The meta robot tag in the example above tells all robots not to index the page. 

Let’s discuss what robots meta tags are used for, why they’re important for SEO, and how to use them. 

Meta robots tags and robots.txt files have similar functions but serve different purposes. 

A robots.txt file is a single text file that applies to the entire site. And tells search engines which pages to crawl.

A meta robots tag applies to only the page containing the tag. And tells search engines how to crawl, index, and display information from the page. 

Semrush infographic containing definitions of robots.txt and meta robots tag

Robots meta tags help control how Google crawls and indexes a page’s content. Including whether to:

  • Include a page in search results
  • Follow the links on a page 
  • Index the images on a page
  • Show cached results of the page on the search engine results pages (SERPs)
  • Show a snippet of the page on the SERPs

We’ll explore the attributes you can use to tell search engines how to interact with your pages. 

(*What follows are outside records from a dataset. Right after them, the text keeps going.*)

# Properties predicted by machine learning

CuZn (110)/KCl (001) (rock salt structure) interface / ML-r2SCAN+rVV10 with HSE06 band edges / φ_Bn: 3.38 eV
V(110) on SiO2(111) (α-cristobalite structure) / ML-r2SCAN+rVV10 with HSE06 band edges / φ_Bn: 3.70 eV
Pt3Sn (111)/CaMoO4 (001) (scheelite structure) interface / ML-r2SCAN+rVV10 with HSE06 band edges / φ_Bn: 0.94 eV
Ru (0001)/KBr (110) (rock salt structure) interface / ML-r2SCAN+rVV10 with HSE06 band edges / φ_Bn: 2.08 eV
Mg (0001)/Y2SiO5 (−111) (X2 oxyorthosilicate structure) interface / ML-r2SCAN+rVV10 with HSE06 band edges / φ_Bn: 1.89 eV
RuAl (110)/SnO2 (100) (rutile structure) interface / ML-r2SCAN+rVV10 with HSE06 band edges / φ_Bn: -0.36 eV
CuAu (101)/MgF2 (101) (rutile structure) interface / ML-r2SCAN+rVV10 with HSE06 band edges / φ_Bn: 3.60 eV
Al (001)/LiTaO3 (10−10) (lithium niobate structure) interface / ML-r2SCAN+rVV10 with HSE06 band edges / φ_Bn: 0.65 eV
Re (0001)/Y2Si2O7 (111) (thortveitite structure) interface / ML-r2SCAN+rVV10 with HSE06 band edges / φ_Bn: 2.35 eV
Zn (0001)/SnO (001) (litharge structure) interface / ML-r2SCAN+rVV10 with HSE06 band edges / φ_Bn: -0.27 eV
Co (0001)/AlPO4 (10−12) (berlinite structure) interface / ML-r2SCAN+rVV10 with HSE06 band edges / φ_Bn: 2.90 eV
Au (001)/SrF2 (110) (fluorite structure) interface / ML-r2SCAN+rVV10 with HSE06 band edges / φ_Bn: 5.01 eV
Pt3Sn (111)/HfO2 (100) (polar orthorhombic hafnia structure) interface / ML-r2SCAN+rVV10 with HSE06 band edges / φ_Bn: 2.35 eV
Ag(001) on CaTiO3(100) (orthorhombic perovskite structure) / ML-r2SCAN+rVV10 with HSE06 band edges / φ_Bn: 0.23 eV
Pb (111)/LiYF4 (112) (scheelite structure) interface / ML-r2SCAN+rVV10 with HSE06 band edges / φ_Bn: 3.74 eV
Cu3Au (111)/BeAl2O4 (100) (olivine structure) interface / ML-r2SCAN+rVV10 with HSE06 band edges / φ_Bn: 5.32 eV
Cd(0001) on NaTaO3(010) (orthorhombic perovskite structure) / ML-r2SCAN+rVV10 with HSE06 band edges / φ_Bn: 0.46 eV
In(101) on Ga2O3(11−20) (corundum structure) / ML-r2SCAN+rVV10 with HSE06 band edges / φ_Bn: 0.35 eV
Cd (0001)/Zr-terminated SrZrO3 (010) (orthorhombic perovskite structure) interface / ML-r2SCAN+rVV10 with HSE06 band edges / φ_Bn: 1.80 eV
Ni (111)/YAlO3 (010) (orthorhombic perovskite structure) interface / ML-r2SCAN+rVV10 with HSE06 band edges / φ_Bn: 4.12 eV
Cu (111)/Li3PO4 (010) (lithiophosphate structure) interface / ML-r2SCAN+rVV10 with HSE06 band edges / φ_Bn: 4.43 eV
Sb(0001) on SrF2(110) (fluorite structure) / ML-r2SCAN+rVV10 with HSE06 band edges / φ_Bn: 5.05 eV
Ni(001) on SiC(11−20) (4H structure) / ML-r2SCAN+rVV10 with HSE06 band edges / φ_Bn: 1.63 eV
Ir(111) on Si2N2O(110) (sinoite structure) / ML-r2SCAN+rVV10 with HSE06 band edges / φ_Bn: 4.56 eV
A fitted model's guesses for real and hypothetical materials (not calculations).

## amorphous (Ta2O5)0.562(MgO)0.188(GeO2)0.141(SiO2)0.109
ML-r2SCAN+rVV10 results
remark: a learned potential made the glass
E-modulus: 91 GPa

## CdS0.25Se0.4375Te0.3125–AlSb heterointerface (substrate: AlSb(001))
ML-HSE06 + spin-orbit coupling results
remark: this method failed a lab check
Ec(AlSb) - Ec(CdS0.25Se0.4375Te0.3125): 1.18 eV

## P-3m1 Zr5Te6 (10-10) on a P-3m1 La2O3 (01-11) substrate
ML-r2SCAN+rVV10 with HSE06 band edges results
remark: this method failed a lab check
n-type barrier height: 1.44 eV

## Ag3SbSe4 (I-42m)
ML-r²SCAN results
remark: without LO-TO splitting
highest phonon wavenumber at q = 0 (without LO–TO splitting): 219 1/cm

## Fe (110)/TiSi2 (010) (C54 structure)
ML-r2SCAN+rVV10 results
remark: this method failed a lab check
work of separation (WoS): 3.91 J m-2

## Th2Pt2In (P4/mbm)
ML-r²SCAN results
Drude plasma energy ħΩ_p: 3.81 eV

## C11H16N3O8Sb (P-1, no. 2)
ML-HSE results
estimated band gap: 4.07 eV

## Pb (111)/BeAl2O4 (101) (olivine type)
ML-r2SCAN+rVV10 with HSE06 band edges results
n-type barrier height: 4.52 eV

## CaMgTeSe (P63mc), (20-23) surface, from the bulk band edges
ML-r2SCAN+rVV10 results
valence band maximum below the vacuum level: 5.17 eV

## AlNi5 (P6/mmm), (21-31) surface
ML-r²SCAN results
surface energy γ: 2.22 J m-2

## amorphous (Ta2O5)0.64(Lu2O3)0.19(Al2O3)0.17
ML-r2SCAN+rVV10 results
remark: a learned potential made the glass
E-modulus: 99 GPa

## R-3m PtCoO2 (11-20) on a P4_2/mmc PtS (101) substrate
ML-r2SCAN+rVV10 with HSE06 band edges results
remark: this method failed a lab check
n-type barrier height: 0.86 eV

# Learned estimates of DFT results (not first-principles results)

ML-r2SCAN run on TiVInC (P-3m1) finished: estimated band-gap energy = 0.0 eV
ML-r2SCAN+rVV10 run on C18H14F4N2O2 (P-1) finished: estimated band-gap energy = 3.2 eV
ML-r2SCAN run on Sr3Ag9Ga2 (Immm) finished: estimated band-gap energy = 0.0 eV
ML-r2SCAN+rVV10 run on ScHgO3 (R3) finished: estimated band-gap energy = 0.7 eV
ML-r2SCAN run on K2Ca2BiAsO6 (P2_1) finished: estimated band-gap energy = 3.1 eV
ML-r2SCAN+rVV10 run on CsRb2InCl6 (R-3) finished: estimated band-gap energy = 4.5 eV
ML-r2SCAN+rVV10 run on Ba7SrSn4As8 (P-3m1) finished: estimated band-gap energy = 0.2 eV
ML-r2SCAN run on LiMgAlH6 (P6_3) finished: estimated band-gap energy = 3.9 eV
ML-r2SCAN run on PdZnB (P6/mmm) finished: estimated band-gap energy = 0.0 eV
ML-r2SCAN+rVV10 run on Hf2PNSe (P2_1/m) finished: estimated band-gap energy = 0.3 eV
ML-r2SCAN run on Na5B (Pmmm) finished: estimated band-gap energy = 0.0 eV
ML-vdW-DF3-opt2 run on niobium oxyphosphate (NbPO5) (C2) finished: estimated band-gap energy = 2.6 eV
ML-r2SCAN run on ScFeZn2 (R-3m) finished: estimated band-gap energy = 0.0 eV
ML-PBEsol run on Hf3N5 (P4/mmm) finished: estimated band-gap energy = 0.0 eV
ML-r2SCAN+rVV10 run on Ce2Sc6BiS12 (P6_3/m) finished: estimated band-gap energy = 0.0 eV
ML-r2SCAN run on YHf3TiRu5 (R3m) finished: estimated band-gap energy = 0.0 eV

ML estimates for materials that may not exist.

Au(111)/SrHfO3(001) (orthorhombic perovskite structure) was studied in ML-r²SCAN+rVV10 with HSE06 band edges, where its electron Schottky barrier equals 2.9 eV.
Cd(0001)/HfO2(−111) (baddeleyite structure) was studied in ML-r²SCAN+rVV10 with HSE06 band edges, where its electron Schottky barrier equals 1.5 eV.
Ir(111)/C(001) (diamond structure) was studied in ML-r²SCAN+rVV10 with HSE06 band edges, where its electron Schottky barrier equals 4.5 eV.
Within ML-r²SCAN+rVV10 with HSE06 band edges, Fe(110)/CuAlO2(01−12) (delafossite structure) is found to have an electron Schottky barrier of 1.7 eV.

But first, let’s see why robots meta tags are important and how they can affect your site’s SEO. 

Robots meta tags help Google and other search engines crawl and index your pages efficiently. 

Especially for large or frequently updated sites.

After all, you likely don’t need every page on your site to rank. 

For example, you don’t want search engines to index:

  • Pages from your staging site
  • Confirmation pages, such as thank you pages
  • Admin or login pages
  • Internal search result pages 
  • Pay-per-click (PPC) landing pages
  • Pages with duplicate content

Combining robots meta tags with other directives and files, such as sitemaps and robots.txt, is critical for your technical SEO strategy. 

What Are the Name and Content Specifications for Meta Robots Tags?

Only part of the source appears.